The provisional finding by the Competition Commission means that BSkyB, which is 39 percent owned by Rupert Murdoch's News Corp., could be forced to sell part or all of its stake in ITV.
"BSkyB's shareholding in ITV would be likely to lead to a substantial lessening of competition by giving it the ability to influence ITV's strategy," the commission said in a statement.
However it added that it did not believe the stake raised competition concerns in regard to advertising or TV news, in contrast to concerns from media regulator Ofcom that the deal raised public issues about the plurality of TV news provision.
The commission said it will now "consult on possible remedies to address the adverse public interest finding, including possible divestment of the shareholding."
BSkyB bought the ITV stake in November 2006 for US$1.8 billion in a move that most analysts viewed as an attempt to prevent its pay-TV rival NTL Inc. from acquiring ITV.
NTL, which is now called Virgin Media after a merger with Richard Branson's Virgin Mobile, had announced shortly before BSkyB's move that it was in initial talks with ITV about an offer.
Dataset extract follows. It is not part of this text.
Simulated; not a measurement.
{"formula": "AgF2", "space_group": "Immm", "property": "a calculation that gave no result", "of": {"calculation": "magnetocrystalline anisotropy", "settings": {"functional": "r2SCAN", "self-consistent": false}}, "method": {"name": "magnetocrystalline anisotropy, for the crystal as relaxed in r²SCAN+rVV10", "program": "dft"}, "notes": ["The remaining notes are on the crystal's structure and ground state.", "Without a U, the gap in r²SCAN+rVV10 of a compound with moments on an open d shell can be several times too narrow.", "r²SCAN+rVV10 can choose the wrong magnetic order, or give one to a crystal that really has none."], "caution": "The crystal's structure or ground state is in some doubt; see the notes after the results.", "structure": {"cell": {"a": 3.343, "b": 4.47, "c": 5.463}, "sites": [["Ag", "2a", 0, 0, 0], ["F", "4j", 0.5, 0, 0.2395]], "relaxed_in": "r²SCAN+rVV10", "starting_structure": "a calculated one from the Open Quantum Materials Database"}, "ground_state": {"method": "r²SCAN+rVV10", "program": "dft", "energy_above_hull_meV_per_atom": 49, "magnetic_order": "antiferromagnetic"}, "notes_on_the_results": {"notes": ["The anisotropy is not settled, since second variation couldn't be solved, and self-consistent runs alone aren't made for an order of so low a symmetry. The finest k-mesh has 180 points, with a smearing of 0.05 eV.", "The remaining notes are on the crystal's structure and ground state.", "The crystal's relaxation began in space group C2/m with 3 atoms in the primitive cell, and ended within 0.03 Å of the higher symmetry of space group Immm.", "The crystal lies 49 meV per atom above another structure of this formula, a measured one (COD 1509321) in space group Pbca.", "Against the structure on which the magnetic orders were first compared, the lowest one's relaxation strains the crystal by up to 2.1% and shifts atoms by up to 0.04 Å."]}, "run_times": {"this_calculation": ["r²SCAN single point with force-theorem magnetic anisotropy, stopped by an error (6 atoms, 180 k-points, spin-polarised): 13 s on 16 vCPUs (Intel Xeon).", "r²SCAN single point (6 atoms, 180 k-points, spin-polarised): 35 s on 4 vCPUs (Intel Xeon).", "pymatgen, Ewald sums of magnetic dipoles: 1 s on 4 vCPUs (AMD EPYC).", "Together these used 5.9 vCPU-minutes."]}}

NTL and Branson, who are also embroiled in a separate dispute with BSkyB over content fees, complained bitterly about the maneuver.
Virgin Media said Tuesday that the provisional findings "are a major step towards addressing the problems caused by Sky's stake in ITV."
"Strong remedies are required to finally resolve the matter. Sky should not be permitted to remain in a position where there is any question whatsoever about its ability to influence ITV," it said in a statement.
BSkyB issued a brief statement saying it noted the announcement and would "continue to engage with the Commission during the remainder of this process." ITV, Britain's largest commercial television broadcaster, welcomed the findings and said it planned to review the possible remedies in detail.
Those remedies could include the sale of the entire stake, the sale of part of the stake or the sale of part of the stake with behavioral changes, the commission said.
The watchdog said it was concerned that BSkyB's stake could allow it to block special resolutions proposed by ITV's management, noting a new strategic plan announced recently by ITV Chairman Michael Grade to expand its Internet and TV productions to bring in more viewers.
"BSkyB's ability to block a special resolution could effectively rule out some of ITV's strategic options by limiting ITV's ability to raise funds," it said.
The Competition Commission investigation is one of a series of regulatory investigations into BSkyB.
It is conducting a broad sweep of the domestic pay-TV market following complaints from companies, including Virgin Media, that BSkyB abuses its dominant market position via pricing and other means.
Ofcom is also considering whether to allow BSkyB to launch pay television services on terrestrial television.
The Competition Commission will make its final decision by Jan. 2, 2008.
BSkyB shares rose 0.5 percent to 687.5 pence (US$14.03; EUR9.86) on the London Stock Exchange.